• Instructions for the task: Decide whether each statement agrees with the Writing Room text below. Answer yes or no for each, and quote the words of the text that settle it: (a) The memoir workshop lasts two hours. (b) Emrys members pay $25 for the memoir workshop. (c) The Writing Room is sponsored by the Metropolitan Arts Council.

Which leads me to...a class we're offering at the Writing Room on Sept. 29. It's called "Write Your Life: Memoir and Personal Essay," and it's all about capturing events from your life to use in your writing. Details here for regional folks who are interested:
  • Write Your Life: Memoir and Personal Essay

This two-hour workshop will help you plunge into the personal themes that make your real life stories uniquely yours. We’ll discover how to determine which events from your life can combine to create a memoir that resonates. We’ll discuss how to use some of these events to begin the process of getting your life on the page. We’ll cover craft elements, including voice and structure, and look at some of the ways in which elements of fiction and poetry can enliven your writing.

Date: Tuesday, Sept. 29

Time: 6:30 – 8:30 pm

Instructor: Heather Magruder

Cost: $25; Emrys members $20

Location: Metropolitan Arts Council, 16 Augusta Street, Greenville

Thursday, August 13, 2009

Time for the Writing Room

Autumn Clematis on our front-stair railing is honeyed, in full bloom-- just ask any bee. They have converged. Major bee convention here, all stripes. Bumble and honey. This is a resiliant vine, a [social] climber, and doesn't always mind its manners. It can be aggressive...or let's just say this is one heckuva ambitious vine. It would just love to scale great heights...and cover the roof. But it sure is comely in the fall...and makes up for its pushiness with mounds of sweetness.

Autumn Clematis blooms mid-August, about the time I send out a full schedule new classes from The Writing Room. The Writing Room is a community-based writing program, sponsored by the Emrys Foundation. We're in our third year and sixth season of offering classes to writers of all levels, at various Greenville, SC locations. And if you're not in the area-- well, I hope to offer an online virtual class or two next we can form a virtual community of global writers!

I thought I'd take a little chunk of the schedule and elaborate on it for the next several blogs. [Amid all the flora and fauna pictures, of course.] I'll talk about why people might be interested in taking a class...what kind of things we'll cover. So here's a basic rundown of the Fall 2009 schedule, which you can read--and register for-- on the Writing Room page of the Emrys website:
  • Monthly $5 workshops at Earth Fare
  • A Master Class on Writing & Publishing from best selling novelist Lauren Groff.
  • Write Your Novel in 12 Weeks: A new novel writing course to help you complete your first draft.

• Extracted records:
# Learned estimates of DFT results for known or invented materials (not first-principles results)

ordered Mg0.5Zn0.5Te in Cm, (0 1 0) surface, from the bulk band edges by ML-r²SCAN+rVV10 -> IP 5.72 eV
cubic FeSe2, (1 1 1) surface, from the bulk band edges by ML-r²SCAN -> IP 6.11 eV
AlLiSiAs2 in R3m, (0001) surface, from the bulk band edges by ML-r²SCAN -> IP 3.08 eV
ReSeS in P-1, (2-10) surface, from the bulk band edges by ML-HSE06 -> IP 5.57 eV
MgLu2Se4 in Fd-3m, (110) surface, from the bulk band edges by ML-r²SCAN -> IP 6.19 eV
MoO(AsO4) in P4/n, (001) surface, from the bulk band edges by ML-HSE06 -> IP 8.05 eV
MgCaH4 in P-31m, (10-10) surface, from the bulk band edges by ML-r²SCAN -> IP 4.26 eV
In2Pb2O7 in C2/m, (001) surface, from the bulk band edges by ML-HSE06 -> IP 8.34 eV
MgSO3·5H2O in P-1, (1 0 0) surface, from the bulk band edges by ML-HSE06 -> IP 7.68 eV
Sn6Ti3Ge4O20 in I41/a, (0 0 1) surface, from the bulk band edges by ML-HSE06 -> IP 5.90 eV
SnGa2Te in I-42d, (1 0 2) surface, from the bulk band edges by ML-HSE06 -> IP 4.72 eV
C20H26O16Zn2 in P-1, (1 0 0) surface, from the bulk band edges by ML-r²SCAN+rVV10 -> IP 6.18 eV
TiNd2S5 in Pnma, (0 0 1) surface, from the bulk band edges by ML-r²SCAN (remark: 4f levels left out) -> IP 5.93 eV
NpNaO3 in Cc, (0 1 0) surface, from the bulk band edges by ML-r²SCAN+U -> IP 4.74 eV
YP3S6 in P21/m, (1 0 0) surface, from the bulk band edges by ML-HSE06 -> IP 5.66 eV
SrNbO4 in I41/a, (001) surface, from the bulk band edges by ML-HSE06 -> IP 7.93 eV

• Answer:
(a) Yes: "This two-hour workshop"
(b) No: "Cost: $25; Emrys members $20"
(c) No: "sponsored by the Emrys Foundation"